Once again it bears mentioning that this week’s postings are inspired, at least in part, by the experience of the Vancouver Folk Music Festival. This shall be the last such post, and next week you can look forward to aggressive shadow priest theorycrafting, or at least fewer references to hippie music.
Folk music, but it’s very nature, is somewhat multigenerational. As the music “of the folk” it tends to dwell on the issues of those folk. Everything from a famed older gentleman known simply as Valdie singing about nuclear waste, to a French Canadian gal singing about linguistic disconnection—different times have different issues.
Likewise, with our World of Warcraft, the different eras that players joined the game influence their styles and understanding of the game.
The Vanilla player has longstanding experience with the game, and has likely found some balance in their life. Once upon a time, they were a part of one of the best raiding guilds, but now they take a more relaxed pace. Despite this, their numbers are top, they move out of fires before they even spawn, and they “used to pvp a little” (rocking the High Warlord title). These folks have likely taken long breaks from the game, but on hard progression they’re your best asset. “You think this was hard? You should have seen Naxx. No, I mean the real Naxx.”
The Burning Crusade player calls for CC on a rough trash pull the first night of Ruby Sanctum. Everyone laughs, saying CC is a crutch. After the wipe, everyone quietly talks out how to CC the pull. These players remember raiding when a different group size meant a different raid, and progressed through fights like KT and Sunwell. Sometimes BC players are just like Vanilla players and are true loyalist. Of course, with Burning Crusade marking the introduction of “raiding for all” these folks also learned game dynamics during a time when guild hopping was natural and expected. Be careful that you’re helping these folks meet their personal goals!
The Wrath of the Lich King player really got into raiding recently, but they make up for it with enthusiasm. They might play a DK, and always wonder why people complain about “boring talents.” They hate how the Ashen Verdict rep was so “grindy” and wish ICC had more AoE pulls. Despite being newer to the game, these folks entered at a time where class tools are everywhere, and bad habits are easily broken. These people are likely to stayl loyal to the folks who helped them get into raiding, or improve their play. New Wrath players tend to have fewer alts.

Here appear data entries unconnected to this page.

In$_{2}$PAs (Fdd2, #43); HSE06@PBE; computed band gap 0.8 eV
SnAs2Te4 (I-4m2); r²SCAN; energy of formation 0.1 eV per atom
LuTaO4 (P-4m2); r²SCAN; energy of formation -3.4 eV per atom
ZnBeSeTe (Pmm2, #25), (100) biaxial strain, ε = +3.6%; PBE+D3(BJ); computed smallest direct gap 1.075 eV
TaBaO$_{3}$ (Pm$\bar{3}$m, #221); SevenNet-0 (machine-learned potential); volume 14 Å³ per atom
trigonal Se (P3121), +2% uniaxial strain along [11-20], other dimensions held; GLLB-SC (remark: doubtful); hole mass (harmonic mean over directions) 0.414 m_e [experiment: unstrained Se (trigonal, P3121): hole mass = 1.4 m_e (density-of-states)]
GeSi$_{2}$O$_{6}$ (C2, #5), (001) biaxial strain, ε = +3%; HSE06@PBE; computed smallest direct gap 6.790 eV
Ru$_{3}$PbO$_{8}$ (C2/m, #12); GFN1-xTB (tight binding); bulk modulus 130 GPa
ZrGeSi2O8 (C2/m), at 2 GPa; HSE06@PBE; computed band gap 5.2 eV
BeBrCl (Pbam, #55), uniaxial [001] strain of -3%; LDA; hole mass (harmonic mean over directions) 1.840 m_e; energy relative to the unstrained cell 4.145 meV/atom; uniaxial stress, positive in tension -1.760 GPa
delta3-MoN, +1% uniaxial deformation along [0001], cell otherwise fixed; PBE; mean distance to the nearest neighbour 2.154 Å; shortest distance from Mo to its first shell of neighbours 2.138 Å; longest distance from Mo to its first shell of neighbours 2.240 Å
CSiO4 (F-43m); revPBE; mean electron mass 1.07 electron masses
SiSn (Cm, #8); PBEsol; density of states within about 0.2 eV of the Fermi level 0.075 states/eV per atom
Zr$_{3}$HfSe$_{8}$ (P1, #1); SevenNet-l3i5 (machine-learned potential); volume 23 Å³ per atom
SiO2 (P6222), +1.5% shear strain between [1-100] and [11-20]; PBEsol; mean distance to the nearest neighbour 1.612 Å; shortest distance from Si to its first shell of neighbours 1.611 Å; longest distance from Si to its first shell of neighbours 1.614 Å
Ga7P4As2Sb (Cm); GFN1-xTB (tight binding); lowest optical phonon at the zone centre (negative if imaginary) 38.22 cm⁻¹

DFT results

TiPdZnAl in F-43m, #216
functional: r²SCAN
B0: 146 GPa

SrPd2SiP in I4mm
functional: r²SCAN
Vzz(P): 3.97 ×10²¹ V/m²
P quadrupolar asymmetry parameter ηQ: 0.00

Computed values

Formula, Space group, Case, Functional, Remark, Result, experimental value
SnTi₂SrO₆, P4/mmm, -, DFT (r2SCAN), -, unit-cell parameter a 3.916 Å; length of lattice vector c 7.839 Å; ρ 5.499 g/cc; mean distance to the closest neighbouring atom 2.119 Å; shortest Sn–neighbor distance in the first coordination shell 2.769 Å; maximum first-shell bond length around tin 2.787 Å, -
NbAg₂NaS₄, I-42m, -, RPBE, -, electron band mass 0.45 m₀, -
Sc5Co2In4, Pbam, -, DFT-PBE, -, formation energy per atom -0.46 eV atom⁻¹, -
tetragonal TiBaO₃, -, -, DFT-PBEsol, -, total-energy difference E − E_Amm2 1.00 meV atom⁻¹, -
SnMoSe₄, -, two-dimensional crystal, HSE03, doubtful: this k-mesh is coarse for a metal, work function 5.32 eV, -
Sc2Pd3Al3, P-4m2, -, DFT-PBEsol, -, DOS within ~0.2 eV of E_F 0.731 states/eV per atom, -
ringwoodite (Mg₂SiO₄), -, -, DFT (r2SCAN), -, calculated direct band gap 5.987 eV, "Mg2SiO4 (forsterite, Pnma): band gap 8.7 eV (300 K, normal-incidence specular reflectance)"
InAuPdSn, P3m1, -, MACE-MPA-0 (machine-learned potential), -, V/N 22.0 Å3/atom, -
BaZnOS, Cmcm, -, DFT-PBEsol, -, formation energy per atom -1.87 eV atom⁻¹, -
VTiNb₂S₈, Cm, -, AM05, -, magnetization M 0.05 μB per atom, -
IrRuO₄, P2₁/c, -, SCAN, -, calculated bandgap energy 0.00 eV, -
Cr₂MnO₅, Cmcm, -, PBE+U, -, unit-cell parameter a 3.912 Å; b lattice parameter 9.667 Å; length of lattice vector c 9.607 Å, -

I expect the Cataclysm player will have a more balance schedule, more alts, and better class information. Still, it will take some time for these folks to really crack into the raiding scene. Guilds hoping to bolter numbers should remember that guild perks added in Cata will build loyalty, and that a player will always feel most at home with the people who helped make her/him better. Cataclysm promises to be an exciting time; while the work is falling apart, our guilds are only getting stronger!